Paying Granny for coming to the rescue with childminding


AS I SEE IT

BY MARIANNE HERON

The Swedes, always ahead when it comes to social provisions, have just introduced paid grandparental leave for three months of the grandchild’s first year. Not quite the same thing as actually paying grandparents, whether working or not, for minding their grandchildren but still a step in that direction. But why can’t the State here pay Granny and Grandpa for helping?

“Proper order!” says Supergran Mary (60) who minds three grandchildren aged three, two and six months four days a week. Both her sons and daughters-in-law are working, they have mortgages and local childcare costs €1,200 a month a child. “They just can’t do it, but aside from that I wouldn’t have it any other way, I love the Grandkids to bits.”

With minding from 8 am to 4.30, “it’s really full on,” says Mary. Her family pay her a small amount for minding and she works on two of her free days to help pay for her family’s mortgage. Taxing Granny pay could be a disincentive though, thinks Mary.

Paying Grandparents might seem great idea, given the soaring cost of childcare and the shortage of places in creches and pre-schools. Or is it? Not all grandparents might agree, taking the view that they have done their bit raising their own families but that are plenty of grandparents here who take on the minding role willingly, allowing the next generation to earn and make ends meet.

It’s not hard to see why grandparents’ help is needed; nearly two thirds of mothers work, with children under school age, and parents can expect to pay an average of just more than €800 a month for childcare according to a 2022 report. This works out at about 20% of average income for a working couple, the highest cost in the 38 member OECD.

Under the National Childcare Services a parent now get €2.14 an hour towards the cost of early learning and childcare. It’s something but still a long, long way off from France where there are free public pre-schools, subsidised private ones and free pre-school for all children over three. Here childcare may not be readily available, with 141 creches having closed in 2022 and 42 more closed half way through last year.

Not surprisingly, grandparents are stepping in to help to varying degrees. A recent report found that 60pc of grandparents were providing some childcare and 15% were providing more than 60 hours a month. It’s the kind of commitment that can vary from being a full-time job and later on might include after school and extra- curricular runs, meals and homework. I have done Granny/Nanny myself. It was great, and laid the foundation for a close relationship with my eldest step granddaughter but, mind you, it was only for one day a week and, however dear she was, I was always glad to hand her back at the end of the day.

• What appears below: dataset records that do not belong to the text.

Formula; Symmetry; Method; Remark; Result
GaSn₂Cu₂; C2/m; ML-r²SCAN; -; density 7.66 g cm⁻³
Sm6MgCu; Amm2; ML-r²SCAN; 4f moments left out; μ_0M 0.022 T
Estimates, from a fitted model

ML-estimated energy gap [electronvolts]:
rubidium terbium selenide Rb3Tb7Se12 is 2.0
Zn0.55S0.45Ga0.55P0.45 is 2.4
bismuth oxide Bi3O4 is 2.6
rubidium magnesium niobium arsenide Rb8MgNbAs5 is 1.1
lanthanum yttrium hydride La0.58Y0.42H3 is 2.2
neodymium iridium vanadium oxide Nd3Ir0.95V0.05O7 is 0.67
Sb1.25Bi0.75Te3 is 0.15
Ba4Ge3S9Br2 is 2.9
BaCrBiCl0.3F0.7 is 0.39
Sn2SbS1.73Se0.27I3 is 1.6
TbAgSe2 is 1.7
ZnO0.85S0.15 is 2.9
NiH0.75F1.25 is 3.0
Sr5Li13Fe2N9 is 1.2
P2_1/c PPb0.5Sr0.5Se3 is 2.1
YbCoS3 is 0.71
ML-r2SCAN+U predicts that ordered K2.5Na0.5EuSe3O12 [C2/m] has a predicted band gap of 0.86 eV.
ML-r2SCAN predicts that Ca2As2O7 (dicalcium diarsenate) [Imma] has a predicted band gap of 2.07 eV.
ML-r2SCAN+rVV10 predicts that Li4CuNBr2 [Immm] has a predicted band gap of 1.47 eV.
ML-r2SCAN predicts that Ca4FeSn3 [P4/mmm] has a predicted band gap of 0.00 eV.
ML-r2SCAN predicts that Y3Mn4Ge4 [Immm] has a predicted band gap of 0.00 eV.
ML-r2SCAN+rVV10 predicts that Zn2CdGeS4 [Pmn21] has a predicted band gap of 1.94 eV.
ML-r2SCAN+U predicts that NaNpO4 [Cmmm] has a predicted band gap of 1.43 eV.
ML-r2SCAN+rVV10 gives Sc9Pb5N5 [C2/m] a predicted band gap of 0.00 eV.
ML-r2SCAN+rVV10 gives Ni2TeS4 [Pm] a predicted band gap of 0.00 eV.
ML-r2SCAN predicts that Li2BeGeS4 [Pna21] has a predicted band gap of 3.20 eV.
ML-r2SCAN+rVV10 gives CuMgFe2Te4 [I-42m] a predicted band gap of 0.36 eV.
ML-r2SCAN gives Ca2LaIr9 [R-3m] a predicted band gap of 0.00 eV.
ML-r2SCAN+rVV10 predicts that ZnSn7H12C7O7 [P21] has a predicted band gap of 2.25 eV.
ML-r2SCAN gives InSbF6 [C2/m] a predicted band gap of 3.33 eV.
ML-r2SCAN gives VCo9Ge14Pd3Rh4 [Imma] a predicted band gap of 0.00 eV.
ML-r2SCAN+rVV10 predicts that C22H28CdN4O6 [P-1] has a predicted band gap of 3.32 eV.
Surrogate-model predictions

compound  symmetry  method  result
Mg2SO3F2  Pnma  ML-DFT-r2SCAN  highest lattice vibrational frequency 1079 1/cm
Y3Cu2Ge4  C2/m  ML-DFT-r2SCAN  DOS at EF 0.339 per eV per atom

Crystal	Symmetry	Case	Method	Surface energy [J/m²]
hexagonal tantalum antimonide (TaSb)	P6̄m2, #187	(303̄1)-oriented surface	ML-GGA-PBEsol	1.68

{"formula": "orthorhombic NiSi(001) contact on cubic CdS(110)", "xc": "ML-r²SCAN+rVV10 with HSE06 band edges", "remark": "this method failed a lab check", "n-type SBH [eV]": 0.2}
{"formula": "A15 W(110) contact on tetragonal CuBSe₂(110)", "xc": "ML-r²SCAN+rVV10 with HSE06 band edges", "remark": "this method failed a lab check", "n-type SBH [eV]": 1.4}
{"formula": "orthorhombic WP₂(010) contact on cubic ZnS(100), lattice match 2", "xc": "ML-r²SCAN+rVV10 with HSE06 band edges", "remark": "this method failed a lab check", "n-type SBH [eV]": 1.7}
{"formula": "face-centered cubic Al(100) contact on orthorhombic BaB₂Se₆(001)", "xc": "ML-r²SCAN+rVV10 with HSE06 band edges", "remark": "this method failed a lab check", "n-type SBH [eV]": 1.2}
{"formula": "hexagonal Ta₅N₆(0001) contact on ε-ZnO₂H₂(001)", "xc": "ML-r²SCAN+rVV10 with HSE06 band edges", "remark": "this method failed a lab check", "n-type SBH [eV]": 0.7}
{"formula": "hexagonal Ti(10-11) contact on tetragonal Cu₂CdSnS₄(001)", "xc": "ML-r²SCAN+rVV10 with HSE06 band edges", "remark": "this method failed a lab check", "n-type SBH [eV]": 0.4}
{"formula": "hexagonal Ta₂AlC(0001) contact on tetragonal Ga₂AsP(112) [zincblende (110)]", "xc": "ML-r²SCAN+rVV10 with HSE06 band edges", "remark": "this method failed a lab check", "n-type SBH [eV]": 0.7}
{"formula": "P63/mmc Zr(10-11) on P-4m2 AlInAs2(100) [zincblende (110)]", "xc": "ML-r²SCAN+rVV10 with HSE06 band edges", "remark": "this method failed a lab check", "n-type SBH [eV]": 0.5}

There’s a point that grandparents might feel under obligation, given their children’s expectations, to take on minding and while grandcare is done for love, how are they to be thanked ? I have heard of arrangements like paying for a holiday for grandparents (they might need it!) or paying for their car insurance. But should it be up to parents to recompense the grandparents for stepping in to prop up the State’s failure to provide adequate, affordable child care?

“An option for older people to receive payment for this work should be available,” says Maureen Kavanagh, Active Retirement Ireland CEO. “In many families, grandparents play a vital role in providing childcare support. Not only is this help invaluable to working parents but it has positive knock-on effects for society as well.

“However; childcare is already a low paid area and Active Retirement Ireland would not like to see grandparents receiving low pay for such an important role. The contribution older people make to our society is consistently overlooked and undervalued. The State pension in Ireland is considerably less than the Government’s own assessed rate of basic pension adequacy and not linked to wage growth or inflation. Active Retirement Ireland would welcome any scheme that recognises the contribution and worth of older people in our society, and gives a little back to a cohort that gives so much.”